She was one of the snobbiest characters in British television history but it's 30 years today since we first met Hyacinth Bucket in Keeping Up Appearances.
The programme, created by Roy Clarke, first appeared on our screens on 29th October 1990, eventually conjuring up 44 episodes over its five series: the characters and catchphrases it left behind have made it a sitcom we know and love.
Each episode followed a similar formula. Hyacinth, played by the wonderful Patricia Routledge, would usually tow long-suffering husband Richard (Clive Swift) along to an event or place far pricier than they could afford, only to make everyone present painfully aware of her upper-class activities and interests.
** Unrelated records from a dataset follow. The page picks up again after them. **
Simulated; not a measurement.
{"material": "Ag₃Sn on AlGaN₂(10-10)", "family": "contacts to nitride semiconductors", "design": {"semiconductor": "AlGaN2", "face": "(10-10)", "contact": "Ag3Sn"}, "name": "Ag₃Sn on AlGaN₂(10-10)", "semiconductor": "AlGaN2", "semiconductor_face": "(10-10)", "contact": "Ag3Sn", "contact_structure": "relaxed from COD 9011118", "contact_space_group": "Pmmn", "spin": "none, so any magnetic order is left out", "terminating_element": null, "segregated_element": null, "method": "Periodic cells of alternating semiconductor and contact, each with two interfaces and its own orientation of the contact, which takes the strain. The learned potential PET-MAD chose each cell's endings and arrangement. Our DFT code then relaxed all but the semiconductor's middle in r²SCAN (PAW, 480 eV). A barrier joins r²SCAN's Fermi level to the bulk's HSE06 band edges through the electrostatic potential in that middle, with spin–orbit coupling in the valence edge. It is the named face's, and the interface energy is the mean of that face's and the opposite one's. The interface energy is against the bulk semiconductor and the strained contact, whose strain energy is the learned potential's, at the chemical potentials given, which are in the middle of any range that is left free, and against the pure element for any added atoms. That with no reservoir has each cell at the potentials that favour it least, of those that the two crystals allow with the difference between the two mixed elements held as given. A relaxation has settled once its forces are under 0.12 eV/Å and the next step promises under 0.03 eV, or once they are under 0.35 eV/Å and two steps have gained under 0.03 eV.", "check_against_measurements": {"summary": "This method failed its comparison with measurements on such contacts. Against published electron barriers of 13 contacts on GaN and AlN, it was 1.16 eV off (root mean square), though studies of n-type and p-type layers differ by more than that among themselves. Within one study, the difference between two contacts was 1.00 eV off, which is worse than the 0.42 eV of predicting none. AlGaN₂, BN, most compounds and interface energies are unchecked. That comparison came before the search was made to favour stoichiometric faces, and a rerun of most of its cases was still worse than predicting none. The calculated gaps of GaN and AlN are 3.15 and 5.61 eV, against a measured 3.43 (Liu et al., MRS Proceedings) and 6.02 (Physical Review B 82, 075208, 2010). So these values are this method's, and aren't known to be a real contact's.", "properties": {}}, "notes": ["this face is nonpolar, but the ordered crystal's two sides differ, so the barrier is one side's, and is rough, as the potential's slope in the semiconductor's middle is followed in a straight line to the face", "every interface is clean and at 0 K; the search lets the outer 3 to 4 Å of each crystal mix, which for a reactive metal can take up most or all of the contact, as that may be only 11 Å thick", "the search is short and can miss the lowest arrangement, and the barriers have no image lowering or band bending", "the k-mesh is shifted to leave out the zone's centre, so states at a band's very edge aren't sampled; a negative barrier means that the Fermi level lies in the band, and its size is rough", "VASP supplied the band edges' small steps from the k-mesh to the true extrema, and the spin–orbit shift", "the two mixed elements' chemical potentials differ as the energies of formation of AlN and GaN do, or as nearly as the contact allows", "in choosing the cells, any more or less N than a stoichiometric face has was priced at whichever end of the semiconductor's range of chemical potentials favours it least", "AlGaN₂ is an ordered crystal, which stands for the alloy with equal parts"], "electron_barrier_eV": 2.12, "hole_barrier_eV": 2.06, "hse06_band_gap_eV": 4.18, "interface_energy_J_per_m2": 1.69, "interface_energy_with_no_reservoir_J_per_m2": 1.69, "values_are": "means over the cells", "cells_without_a_result": 0, "barrier_standard_error_eV": 0.14, "barrier_standard_error_is": "from the 0.27 eV by which such a contact's cells 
atoms): 31 s on 8 vCPUs (AMD EPYC).", "search for the step's paths with the learned potential PET-MAD and D3(BJ) (123 atoms): 2,691 s on 16 vCPUs (Intel Xeon).", "r²SCAN+rVV10 relaxation in our DFT code, with the learned potential PET-MAD choosing the steps, 4 runs (120 to 123 atoms): 112 to 317 s each on 16 vCPUs (AMD EPYC).", "r²SCAN+rVV10 single point in our DFT code, with a search for lower electronic states, 7 runs (120 to 123 atoms): 402 to 1,886 s each on 16 vCPUs (AMD EPYC, Intel Xeon, Intel Xeon 6975P-C).", "r²SCAN+rVV10 relaxation of a molecule in our DFT code, with the learned potential PET-MAD choosing the steps (3 atoms): 20 s on 8 vCPUs (AMD EPYC).", "r²SCAN+rVV10 single point of a molecule in our DFT code, with a search for lower electronic states (3 atoms): 17 s on 8 vCPUs (AMD EPYC).", "r²SCAN+rVV10 search for saddles and their ends in our DFT code, with the learned potential PET-MAD choosing the steps (123 atoms): 2,852 s on 16 vCPUs (Intel Xeon).", "rev-vdW-DF2 single point of a molecule in our DFT code, with a search for lower electronic states (3 atoms): 19 s on 8 vCPUs (AMD EPYC).", "RPBE single point of a molecule in our DFT code, with a search for lower electronic states (3 atoms): 12 s on 8 vCPUs (AMD EPYC).", "HSE06-D3(BJ) single point of a molecule in our DFT code, with a search for lower electronic states (3 atoms): 17 s on 8 vCPUs (AMD EPYC).", "rev-vdW-DF2 single point in our DFT code, with a search for lower electronic states (120 atoms): 359 s on 16 vCPUs (AMD EPYC).", "RPBE single point in our DFT code, with a search for lower electronic states (120 atoms): 846 s on 16 vCPUs (Intel Xeon).", "HSE06-D3(BJ) single point in our DFT code, with a search for lower electronic states (120 atoms): 36 s on one H100.", "rev-vdW-DF2 single points on 3 structures in our DFT code, with a search for lower electronic states (123 atoms): 1,685 s on 16 vCPUs (AMD EPYC).", "RPBE single points on 3 structures in our DFT code, with a search for lower electronic states (123 atoms): 1,225 s on 16 vCPUs (AMD EPYC).", "HSE06-D3(BJ) single points on 3 structures in our DFT code, with a search for lower electronic states (123 atoms): 107 s on one H100.", "r²SCAN+rVV10 force constants by finite differences in our DFT code, 4 runs (120 to 123 atoms): 1,024 to 2,279 s each on 16 vCPUs (AMD EPYC, Intel Xeon).", "r²SCAN+rVV10 force constants by finite differences in our DFT code (3 atoms): 47 s on 8 vCPUs (AMD EPYC)."]}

-0.876"], "intermediate 1": ["O -1.828 -1.218 -0.223", "Si -0.716 -1.552 1.052", "Si 0.551 0.063 2.228", "O 0.335 -2.315 -1.459", "O 0.618 -1.439 -0.324", "O -1.594 1.039 -1.733", "O 2.184 2.579 -0.307", "O 0.947 0.670 -1.597", "H -2.753 -1.301 0.054", "H -1.823 -1.483 2.129", "H -0.353 -2.985 1.258", "H 0.636 -0.395 3.646", "H -0.190 1.359 2.248", "H 1.942 0.373 1.787", "H -0.607 -2.110 -1.631", "H -1.773 0.212 -1.214", "H -0.029 0.936 -1.737", "H -1.977 0.884 -2.610", "H 1.571 3.267 -0.002", "H 2.577 2.223 0.507", "H 0.873 -0.211 -0.998", "H 1.408 1.405 -1.074"], "saddle 2": ["O 1.569 0.604 1.112", "Si 0.588 0.484 -0.425", "Si 2.203 1.546 -1.770", "O -1.169 1.151 -2.477", "O -0.537 -0.004 -1.858", "O 0.266 -0.734 2.871", "O -1.728 -1.773 1.960", "O -2.472 -1.210 -0.445", "H 1.696 1.509 1.440", "H -0.504 1.348 0.115", "H 0.639 -1.000 -0.272", "H 1.782 1.785 -3.181", "H 3.448 0.724 -1.831", "H 2.610 2.868 -1.209", "H -0.692 1.223 -3.321", "H 0.826 -0.196 2.193", "H -1.791 -0.759 -1.022", "H 0.847 -1.427 3.225", "H -0.757 -1.276 2.355", "H -1.979 -1.515 0.998", "H -3.235 -0.611 -0.428", "H -1.609 -2.738 1.971"], "intermediate 2": ["O -0.863 2.409 0.038", "Si -0.464 0.439 1.289", "Si 1.721 0.938 0.583", "O -1.217 -1.651 2.704", "O -0.026 -1.039 2.128", "O 0.007 -1.218 -2.320", "O -0.983 1.345 -2.433", "O 0.679 -2.655 -0.047", "H -1.721 2.802 0.264", "H -1.042 1.269 2.368", "H -1.466 -0.070 0.331", "H 2.162 2.207 1.220", "H 1.775 1.108 -0.891", "H 2.680 -0.130 0.967", "H -1.054 -1.545 3.659", "H -0.619 0.427 -2.363", "H 0.235 -1.704 -1.490", "H -0.567 -1.823 -2.813", "H -0.401 1.797 -3.062", "H -0.949 2.101 -0.905", "H 0.478 -2.193 0.796", "H 1.636 -2.812 -0.022"], "saddle 3": ["O 1.367 -0.600 -1.416", "Si 0.732 1.087 -0.853", "Si -0.702 2.942 -0.108", "O -1.107 -0.836 -1.910", "O -0.879 0.597 -1.164", "O -1.980 -0.565 1.176", "O 2.160 -2.142 0.458", "O 0.045 -2.155 2.120", "H 1.724 -1.213 -0.667", "H 1.488 0.944 0.421", "H 1.472 1.817 -1.910", "H -1.622 2.627 1.022", "H -1.517 3.589 -1.176", "H 0.238 3.993 0.400", "H -1.447 -0.502 -2.760", "H 1.399 -2.160 1.102", "H -2.165 0.155 1.798", "H -1.678 -0.115 0.359", "H 2.909 -1.768 0.949", "H 0.595 -1.070 -1.835", "H -0.340 -3.040 2.216", "H -0.692 -1.588 1.779"], "the products' complex": ["O 1.089 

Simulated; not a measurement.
{"formula": "RbNiPu2Se4", "space_group": "Cmcm", "property": "altermagnetism and spin splitting", "method": {"name": "r²SCAN+rVV10", "program": "dft", "known_error": "Its classing of a given order agreed with a second analysis for all 137 antiferromagnets in our tests, so it is as sure as the calculated order and structure."}, "notes": ["In the calculated order, spins are opposed in all of the Ni–Pu pairs at 3.43 Å and in none of the Ni–Ni pairs at 4.15 Å. The real crystal's pattern can be another.", "The values leave out spin–orbit coupling.", "The remaining notes are on the crystal's structure and ground state.", "A partly filled 5f shell has several states in r²SCAN, and a calculation can end in one that is up to 0.1 eV per atom above the lowest, with another gap and another ranking of the magnetic orders. In our tests, r²SCAN's volumes for metals with moments on plutonium ran from 6% too small to 10% too large.", "The moments on plutonium are the spins alone, without the orbital moment, which opposes the spin and is usually as large or larger. The real moments on plutonium, and their order, may be quite different, and in many such metals they vanish. With five 5f electrons plutonium's real moment is about 1 μB at most, and with six it is zero, so a larger spin here doesn't mean a larger real moment.", "DFT can miss strong correlation in the 5f bands of plutonium, so the real states at the Fermi level may be quite different.", "Without a U, r²SCAN+rVV10 can turn an insulating sulfide or selenide with moments into a metal, as r²SCAN did GaV₄S₈ in our tests, though most such metals had no gap in HSE06 either.", "r²SCAN+rVV10 can give a metal moments that are too large, or that the real one lacks, and can choose the wrong order."], "caution": "The crystal's structure or ground state is in some doubt; see the notes after the results.", "values": {"is_altermagnet": false, "largest_spin_moment_within_a_sphere_μB": 4.82}, "structure": {"cell": {"a": 4.155, "b": 14.52, "c": 14.178}, "sites": [["Rb", "4c", 0, 0.1061, 0.25], ["Ni", "4c", 0, 0.8406, 0.25], ["Pu", "8f", 0, 0.366, 0.0589], ["Se", "4a", 0, 0, 0], ["Se", "4c", 0, 0.424, 0.25], ["Se", "8f", 0, 0.2602, 0.6157]], "relaxed_in": "r²SCAN+rVV10", "starting_structure": "a calculated one from the Alexandria database"}, "ground_state": {"method": "r²SCAN+rVV10", "program": "dft", "energy_above_hull_meV_per_atom": 29, "magnetic_order": "antiferromagnetic", "kind_of_order_is_decided_in_this_method": false}, "notes_on_the_results": {"notes": ["It isn't an altermagnet, since a translation takes one spin's atoms to the other's, which makes the two spins' bands the same at every k-point. None of the orders that were searched is one.", "The remaining notes are on the crystal's structure and ground state.", "The magnetic order is undecided, since the lowest states are too close to rank with confidence."]}}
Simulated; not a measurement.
{"formula": "C14H16CuN6S2", "space_group": "Cmc2_1", "property": "electric field gradients and quadrupole couplings", "method": {"name": "r²SCAN+rVV10", "program": "dft", "known_error": "In our tests on 74 crystals, none a known magnet or with a U, 83 quadrupole couplings lay typically 10% from the measured ones, but small ones can be far off, and in four salts with nearly degenerate d orbitals Fe's Mössbauer splittings were mostly 1.6 to 3 times too large."}, "notes": ["The gradients are for atoms at rest. Vzz is the tensor's principal value of largest size. A coupling is the size of eQVzz/h, for the isotope's tabulated quadrupole moment Q (Stone, IAEA, INDC(NDS)-0833, 2021). A site's number counts its element's sites in the structure's order.", "The gradients are those of the magnetic state, whose order, uneven filling of the orbitals or slight distortion can give a site a gradient or an asymmetry that the structure's symmetry forbids. Where it makes a site's atoms differ, the largest is given. An NQR line leaves out the hyperfine field of that order, which would split it.", "Our tests had no ²H, and no ¹⁴N in a molecule. Where water or a CH₃, NH₃ or NH₄ group turns, a measured coupling is an average, and can be far smaller.", "The remaining notes are on the crystal's structure and ground state.", "Without a U, the gap in r²SCAN+rVV10 of a compound with moments on an open d shell can be several times too narrow.", "r²SCAN+rVV10 can choose the wrong magnetic order, or give one to a crystal that really has none."], "caution": "Some of these results are doubtful; see the notes after them.", "structure": {"cell": {"a": 17.821, "b": 14.154, "c": 6.515}, "sites": [["Cu", "4a", 0, 0.1286, 0.0018], ["C", "4a", 0, 0.0816, 0.4944], ["C", "4a", 0, 0.3297, 0.8147], ["C", "8b", 0.12, 0.3597, 0.2045], ["C", "8b", 0.1449, 0.1603, 0.8036], ["C", "8b", 0.157, 0.0864, 0.1169], ["C", "8b", 0.2211, 0.1578, 0.7696], ["C", "8b", 0.2337, 0.083, 0.0989], ["C", "8b", 0.2314, 0.3826, 0.419], ["N", "4a", 0, -0.006, 0.0701], ["N", "4a", 0, 0.258, 0.9049], ["N", "8b", 0.1121, 0.1244, 0.9722], ["N", "8b", 0.1571, 0.3905, 0.3899], ["H", "8b", 0.0605, 0.3737, 0.2212], ["H", "8b", 0.1078, 0.1917, 0.6909], ["H", "8b", 0.1275, 0.2842, 0.1771], ["H", "8b", 0.1238, 0.413, 0.5064], ["H", "8b", 0.1289, 0.0577, 0.2508], ["H", "8b", 0.1404, 0.3988, 0.0702], ["H", "8b", 0.2329, 0.4482, 0.7204], ["H", "8b", 0.2432, 0.1868, 0.6283], ["S", "4a", 0, 0.186, 0.3944], ["S", "4a", 0, 0.4294, 0.6918]], "relaxed_in": "r²SCAN+rVV10", "starting_structure": "a measured one from the Crystallography Open Database"}, "values": {"sites": {"Cu": {"Vzz_1e21_V_per_m2": -9.01, "asymmetry": 0.15, "Vzz_axis": "at 88° to its shortest bond (to N)", "isotope": "63Cu", "quadrupole_coupling_size_MHz": 47.9, "highest_NQR_line_MHz": 24.1}, "C1": {"Vzz_1e21_V_per_m2": -3.36, "asymmetry": 0.15}, "C2": {"Vzz_1e21_V_per_m2": -3.2, "asymmetry": 0.04}, "C3": {"Vzz_1e21_V_per_m2": 3.04, "asymmetry": 0.15}, "C4": {"Vzz_1e21_V_per_m2": 3.21, "asymmetry": 0.86}, "C5": {"Vzz_1e21_V_per_m2": 2.94, "asymmetry": 0.88}, "C6": {"Vzz_1e21_V_per_m2": 1.58, "asymmetry": 0.42}, "C7": {"Vzz_1e21_V_per_m2": 1.56, "asymmetry": 0.45}, "C8": {"Vzz_1e21_V_per_m2": 3.16, "asymmetry": 0.84}, "N1": {"Vzz_1e21_V_per_m2": -2.88, "asymmetry": 0.35, "isotope": "14N", "quadrupole_coupling_size_MHz": 1.42, "highest_NQR_line_MHz": 1.19}, "N2": {"Vzz_1e21_V_per_m2": -1.94, "asymmetry": 0.19, "isotope": "14N", "quadrupole_coupling_size_MHz": 0.96, "highest_NQR_line_MHz": 0.766}, "N3": {"Vzz_1e21_V_per_m2": -4.19, "asymmetry": 0.59, "isotope": "14N", "quadrupole_coupling_size_MHz": 2.07, "highest_NQR_line_MHz": 1.86}, "N4": {"Vzz_1e21_V_per_m2": -8.73, "asymmetry": 0.2, "isotope": "14N", "quadrupole_coupling_size_MHz": 4.31, "highest_NQR_line_MHz": 3.45}, "H1": {"Vzz_1e21_V_per_m2": 2.86, "asymmetry": 0.07, "isotope": "2H", "quadrupole_coupling_size_MHz": 0.197, "highest_NQR_line_MHz": 0.151}, "H2": {"Vzz_1e21_V_per_m2": 2.73, "asymmetry": 0.08, "isotope": "2H", "quadrupole_coupling_size_MHz": 0.189, "highest_NQR_line_MHz": 0.145}, "H3": {"Vzz_1e21_V_per_m2": 2.72, "asymmetry": 0.06, "isotope": "2H", "quadrupole_coupling_size_MHz": 0.188, "highest_NQR_line_MHz": 0.144}, "H4": {"Vzz_1e21_V_per_m2": 3.42, "asymmetry": 0.2, "isotope": "2H", "quadrupole_coupling_size_MHz": 0.236, "highest_NQR_line_MHz": 0.189}, "H5": {"Vzz_1e21_V_per_m2": 2.8, "asymmetry": 0.08, "isotope": "2H", "quadrupole_coupling_size_MHz": 0.194, "highest_NQR_line_MHz": 0.149}, "H6": {"Vzz_1e21_V_per_m2": 2.71, "asymmetry": 0.07, "isotope": "2H", "quadrupole_coupling_size_MHz": 0.187, "highest_NQR_line_MHz": 0.143}, "H7": {"Vzz_1e21_V_per_m2": 2.88, "asymmetry": 0.09, "isotope": "2H", "quadrupole_coupling_size_MHz": 0.199, "highest_NQR_line_MHz": 0.154}, "H8": {"Vzz_1e21_V_per_m2": 2.91, "asymmetry": 0.09, "isotope": "2H", "quadrupole_coupling_size_MHz": 0.201, "highest_NQR_line_MHz": 0.155}, "S1": {"Vzz_1e21_V_per_m2": 20.3, "asymmetry": 0.21, "isotope": "33S", "quadrupole_coupling_size_MHz": 34.0, "highest_NQR_line_MHz": 17.1}, "S2": {"Vzz_1e21_V_per_m2": 21.0, "asymmetry": 0.04, "isotope": "33S", "quadrupole_coupling_size_MHz": 35.3, "highest_NQR_line_MHz": 17.6}}}, "ground_state": {"method": "r²SCAN+rVV10", "program": "dft", "energy_above_hull_meV_per_atom": 197, "magnetic_order": "ferromagnetic", "kind_of_order_is_decided_in_this_method": false}, "notes_on_the_results": {"notes": ["Among the atoms of Cu, Vzz lies along 2 different directions.", "By Löwdin's projections, Cu's d orbitals hold 9.30 electrons, and dxy + dx²−y² − (dxz + dyz)/2 − dz² is −0.57, with z along the axis of Vzz. These counts move charge from anions to cations, so they compare only between sites with like neighbours, and to about 0.03 electron. A positive imbalance makes Vzz more positive, but uneven p orbitals, which aren't counted, often outweigh it.", "Where the asymmetry is near 1, Vzz's sign and axis say little.", "The remaining notes are on the crystal's structure and ground state.", "The magnetic order is undecided, since the lowest states are too close to rank with confidence."]}, "run_times": {"this_property": ["r²SCAN+rVV10 single point with electric field gradients (78 atoms, 64 k-points, spin-polarised): 2.4 min on 16 vCPUs (AMD EPYC).", "r²SCAN+rVV10 single point (78 atoms, 64 k-points, spin-polarised): 3.0 min on 16 vCPUs (AMD EPYC).", "Together these used 86 vCPU-minutes."]}}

From insisting that her name be pronounced bouquet ("Buckét" rather than "Bucket" - "my husband is of French extraction"), to inviting them to her "candlelight suppers with riparian entertainments", it was a surprise that nobody ever snapped at her.
Hyacinth's upper-class pretensions were regularly punctured by the appearance of her resolutely lower-middle-class friends and working-class family, much to her horror, embarrassment - and everyone else's amusement. Be it her sister Violet ("She's the one with the Mercedes, swimming pool, and room for a pony.") and cross-dressing husband Bruce, or coffee-spilling neighbour Elizabeth (Josephine Tewson) with her ever-impatient brother Emmett (David Griffin), the supporting cast of Keeping Up Appearances characters brought a sense of safety and rootedness to each episode of the sitcom.
But the most famous and likeable of all have to be the trio that Hyacinth was most ashamed of: sisters Rose (Shirley Stelfox/Mary Millar) and Daisy (Judy Cornwell), and the latter's gloriously slobbish husband Onslow (Geoffrey Hughes).
Rose liked eloping with married men; Daisy liked erotic novels; and Onslow liked gambling, alcohol and rarely wore anything over a string vest - all of which were far from Hyacinth's realm of acceptability. If they weren't chasing after Hyacinth's war-veteran, woman-obsessed, beloved delinquent 'Daddy', they were turning up wherever Hyacinth didn't want them to: cruise ships, golf courses, country cottages; they were only ever an eye-roll away.
Patricia Routledge brought a sense of Frank Spencer (Some Mothers Do 'Ave 'Em) to the character. In one particular episode, to save another dose of embarrassment provided by her family, Hyacinth hides under a sheet of tarpaulin on the back of a lorry, only for it to drive away leaving her clinging on for dear life through the streets.
Although the programme enjoyed a running theme of everybody being fed up of Hyacinth and Hyacinth being fed up of everybody else, there was occasional balance of love and adoration to illustrate why the seemingly varied group stayed in contact at all. Hyacinth's husband Richard, played by the late Clive Swift clearly loved his wife, as shown by his increased worry when Hyacinth is injured in the final regular series episode The Pageant. Similarly, despite being mortified that Onslow & Daisy have won tickets for the QE2 in Sea Fever, Hyacinth puts her pride and snobbery alike to one side and ends the episode by dancing through the ship's ballroom with her brother-in-law.
Whilst the series only ended when it did due to Routledge's desire to move on to other roles, it's unlikely that we'll see any new episodes of Keeping Up Appearances as many of its stars have since passed away. A 2016 revisit to the character gave us prequel Young Hyacinth] starring Kerry Howard, but Clive Swift (Richard), Geoffrey Hughes (Onslow), Shirley Stelfox, Mary Millar (Rose) and George Webb (Daddy) all brought fun and life to a set of iconic characters without whom it just wouldn't be the same.
But with nostalgia, we can look back and celebrate 30 years of a sitcom great, and the BBC's most successful international export: Keeping Up Appearances.